On April 17, 2017, the Board of Directors approved the engagement of Fruci & Associates II, PLLC (“Fruci”) as the Company’s independent registered public accounting firm for the Company’s fiscal year ended January 31, 2017, effective immediately, and dismissed KLJ & Associates, LLP (“KLJ”) as the Company's independent registered public accounting firm.
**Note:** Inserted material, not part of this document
Computed values

triclinic ZnPS₃ in P-1, triclinic, free-standing 2D crystal, 2 monolayers by HISS (remark: doubtful) => mh* (harmonic average over directions) 0.641 mₑ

KLJ’s audit reports on the Company’s financial statements as of and for the fiscal year ended January 31, 2016 did not contain an adverse opinion or a disclaimer of opinion and were not qualified or modified as to uncertainty, audit scope or accounting principles.

 

The former Accountant was engaged on February 5, 2016. During the fiscal year ended January 31, 2016 and the subsequent interim periods through January 31, 2017, there were (i) no disagreements (as described in Item 304(a)(1)(iv) of Regulation S-K) between the Company and KLJ on any matter of accounting principles or practices, financial statement disclosure, or auditing scope or procedure, which, if not resolved to KLJ satisfaction, would have caused KLJ to make reference thereto in their reports on the financial statements for such years, and (ii) no “reportable events” within the meaning of Item 304(a)(1)(v) of Regulation.

 

During the fiscal year ended January 31, 2016, and the subsequent interim periods through January 31, 2017, neither the Company nor anyone acting on its behalf has consulted with Fruci regarding (i) the application of accounting principles to a specific transaction, either completed or proposed, or the type of audit opinion that might be rendered on the Company’s financial statements or the effectiveness of internal control over financial reporting, and neither a written report or oral advice was provided to the Company that Fruci concluded was an important factor considered by the Company in reaching a decision as to any accounting, auditing, or financial reporting issue, (ii) any matter that was the subject of a disagreement within the meaning of Item 304(a)(1)(iv) of Regulation S-K, or (iii) any reportable event within the meaning of Item 304(a)(1)(v) of Regulation S-K.

 

On May 3, 2017, the Company provided KLJ with a copy of the disclosures it is making in this Current Report on Form 8-K and requested that KLJ furnish a letter addressed to the Securities and Exchange Commission stating whether or not it agrees with the statements made herein. A copy of KLJ’s letter dated May 3, 2017, is filed as Exhibit 16.1 hereto.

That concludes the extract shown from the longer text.